Mr Mallon said while the inquiries were outside the scope of Patten and the Act they were vital to nationalist confidence in the new policing system.
The Deputy First Minister described in specific detail to Mr Blair in Downing Street on Wednesday what is demanded of the British government to help persuade nationalists that they should join the new Police Service of Northern Ireland.
Asked if he was more hopeful of nationalist concerns being met on policing after his meeting with the British Prime Minister, Mr Mallon replied: "I would not qualify this in terms of hope or despondency.
"But what I believe to be the case is that there is a growing [Downing Street] understanding of why the nationalist community and the SDLP are so concerned to get clarity and certainty about how things need to be managed.

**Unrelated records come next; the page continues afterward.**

Relaxed structures: Fdd2 PtF4(100) on F-43m AlP(110)

4 cells of PtF4(100) on 5 of AlP(110), with [001] along [001]; the film is strained by +0.7% and −1.3% in the plane and +0.7% along its normal. The learned potential PET-MAD placed the film on the substrate, for up to three pairs of terminations. DFT then relaxed up to 6 Å on each side of the interface, with the rest of the substrate held and the rest of the film rigid, and the same atoms of each slab alone.

The strained slab of Fdd2 PtF4(100) alone (128 F and 32 Pt atoms), relaxed in r2SCAN+rVV10:
160
Lattice="0 5.4636 0 -19.3167 0 0 0 0 32" pbc="T T F"
F -15.775 2.071 6.681
F -6.126 2.072 6.68
F -10.964 4.819 6.672
F -1.298 4.805 6.676
F -18.14 0.699 7
F -8.472 0.699 7.001
F -3.653 3.439 6.998
F -13.31 3.456 6.993
F -10.902 2.256 7.55
F -1.242 2.25 7.563
F -15.716 4.985 7.584
F -6.05 4.988 7.578
Pt -16.631 1.085 8.016
Pt -6.965 1.085 8.021
Pt -11.799 3.823 8.009
Pt -2.143 3.816 8.014
F -3.107 0.148 8.525
F -12.758 0.153 8.517
F -17.604 2.88 8.507
F -7.927 2.877 8.517
F -15.068 1.706 9.181
F -5.414 1.705 9.19
F -10.234 4.434 9.177
F -0.586 4.432 9.18
F -17.571 0.113 9.515
F -7.912 0.111 9.517
F -12.735 2.847 9.508
F -3.078 2.846 9.513
Pt -13.449 1.093 10.093
Pt -3.79 1.087 10.099
Pt -18.278 3.814 10.089
Pt -8.619 3.815 10.091
F -19.033 2.223 10.786
F -9.369 2.221 10.786
F -14.205 4.966 10.795
F -4.533 4.952 10.795
F -11.764 0.843 11.172
F -2.101 0.842 11.175
F -16.59 3.566 11.167
F -6.931 3.563 11.167
F -6.869 0.941 11.473
F -16.547 0.958 11.464
F -14.128 2.271 11.549
F -4.471 2.267 11.55
F -11.706 3.676 11.471
F -2.061 3.679 11.477
F -18.959 4.99 11.546
F -9.299 4.997 11.551
Pt -15.814 2.279 12.554
Pt -6.155 2.279 12.554
Pt -10.984 5.011 12.554
Pt -1.326 5.011 12.554
F -14.989 1.044 13.72
F -10.171 1.017 13.708
F -5.331 1.044 13.72
F -0.512 1.017 13.708
F -17.409 2.379 13.716
F -12.588 2.408 13.696
F -7.75 2.379 13.716
F -2.93 2.408 13.696
F -15 3.749 13.708
F -5.342 3.749 13.708
F -10.16 3.776 13.72
F -0.502 3.776 13.72
F -17.417 5.14 13.696
F -12.579 5.111 13.716
F -7.759 5.14 13.696
F -2.921 5.111 13.716
Pt -18.233 0.91 14.868
Pt -8.575 0.91 14.868
Pt -13.404 3.642 14.868
Pt -3.746 3.642 14.868
F -16.653 0.979 16.036
F -11.713 1.029 16.008
F -6.994 0.979 16.036
F -2.054 1.029 16.008
F -19.062 2.348 16.039
F -9.403 2.348 16.039
F -11.823 3.711 16.036
F -2.165 3.711 16.036
F -16.542 3.76 16.008
F -6.883 3.76 16.008
F -14.232 5.079 16.039
F -4.574 5.079 16.039
F -14.133 2.393 16.064
F -4.474 2.393 16.064
F -18.962 5.125 16.064
F -9.303 5.125 16.064
Pt -10.984 2.279 17.203
Pt -1.326 2.279 17.203
Pt -15.814 5.011 17.203
Pt -6.155 5.011 17.203
F -17.417 2.408 18.345
F -7.759 2.408 18.345
F -12.588 5.14 18.345
F -2.93 5.14 18.345
F -15 1.017 18.356
F -10.16 1.044 18.368
F -5.342 1.017 18.356
F -0.502 1.044 18.368
F -12.579 2.379 18.365
F -2.921 2.379 18.365
F -10.171 3.749 18.356
F -0.512 3.749 18.356
F -14.989 3.776 18.368
F -5.331 3.776 18.368
F -17.409 5.111 18.365
F -7.75 5.111 18.365
Pt -13.404 0.91 19.517
Pt -3.746 0.91 19.517
Pt -18.233 3.642 19.517
Pt -8.575 3.642 19.517
F -11.682 0.9 20.479
F -2.023 0.9 20.479
F -16.511 3.632 20.479
F -6.853 3.632 20.479
F -18.967 2.286 20.595
F -9.309 2.286 20.595
F -14.138 5.018 20.595
F -4.48 5.018 20.595
F -14.116 2.226 20.924
F -4.457 2.226 20.924
F -18.945 4.958 20.924
F -9.287 4.958 20.924
F -16.51 0.889 21.148
F -6.852 0.889 21.148
F -11.681 3.62 21.148
F -2.022 3.62 21.148
Pt -15.825 2.491 21.931
Pt -6.166 2.491 21.931
Pt -10.995 5.223 21.931
Pt -1.337 5.223 21.931
F -10.511 1.618 22.566
F -0.852 1.618 22.566
F -15.34 4.35 22.566
F -5.681 4.35 22.566
F -12.698 0.342 22.757
F -3.04 0.342 22.757
F -17.527 3.074 22.757
F -7.869 3.074 22.757
F -15.166 1.467 23.508
F -5.507 1.467 23.508
F -10.337 4.199 23.508
F -0.678 4.199 23.508
F -17.957 0.622 23.895
F -8.299 0.622 23.895
F -13.128 3.354 23.895
F -3.47 3.354 23.895
Pt -18.932 2.314 24.005
Pt -9.273 2.314 24.005
Pt -14.102 5.046 24.005
Pt -4.444 5.046 24.005
F -10.605 1.722 25.165
F -0.946 1.722 25.165
F -15.434 4.454 25.165
F -5.775 4.454 25.165
F -12.991 0.214 25.39
F -3.333 0.214 25.39
F -17.82 2.946 25.39
F -8.162 2.946 25.39

Relaxed structures from a DFT study of interstitial F at the Σ7 (321)[-111] symmetric tilt grain boundary in CsCl-type NiAl

They can include metastable forms and reference structures, such as a clean host or a free molecule. Learned potentials proposed many of the starting structures, and made any amorphous part.

A bicrystal and its third vector (Al102FNi102), relaxed in r2SCAN:
205
Lattice="8.267 -6.1864 -0.0105 6.6136 6.1864 -0.0078 -0.0326 0.0015 26.6087" pbc="T T T"
Ni 4.897 -1.06 0.637
Ni 9.86 -1.084 0.607
Al 2.43 -1.034 0.648
Al 7.384 -1.026 0.634
Al 12.348 -1.047 0.607
Ni 6.56 5.092 0.635
Al 7.421 -4.974 1.041
Al 4.098 1.236 1.095
Al 9.067 1.234 1.095
Ni 1.616 1.268 1.234
Ni 6.577 1.279 1.194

"I do know he [Mr Blair] shares my very firm view that unless we get this policing issue right then there will be a very substantial negative impact on the workings of the agreement elsewhere.
"I do not have any doubt that he shares that view, and if so then I would believe he would share my hope that we can prevent a very deep crisis on this issue," Mr Mallon said.
He asked Mr Blair for "clarity and certainty" that if the Policing Board failed to agree on emblems and flags for the new service any subsequent decisions on symbols by the British government would meet the Patten recommendation that they be neutral of the British and Irish states.
He also sought guarantees that the Special Branch would be subsumed into the general crime division of the force.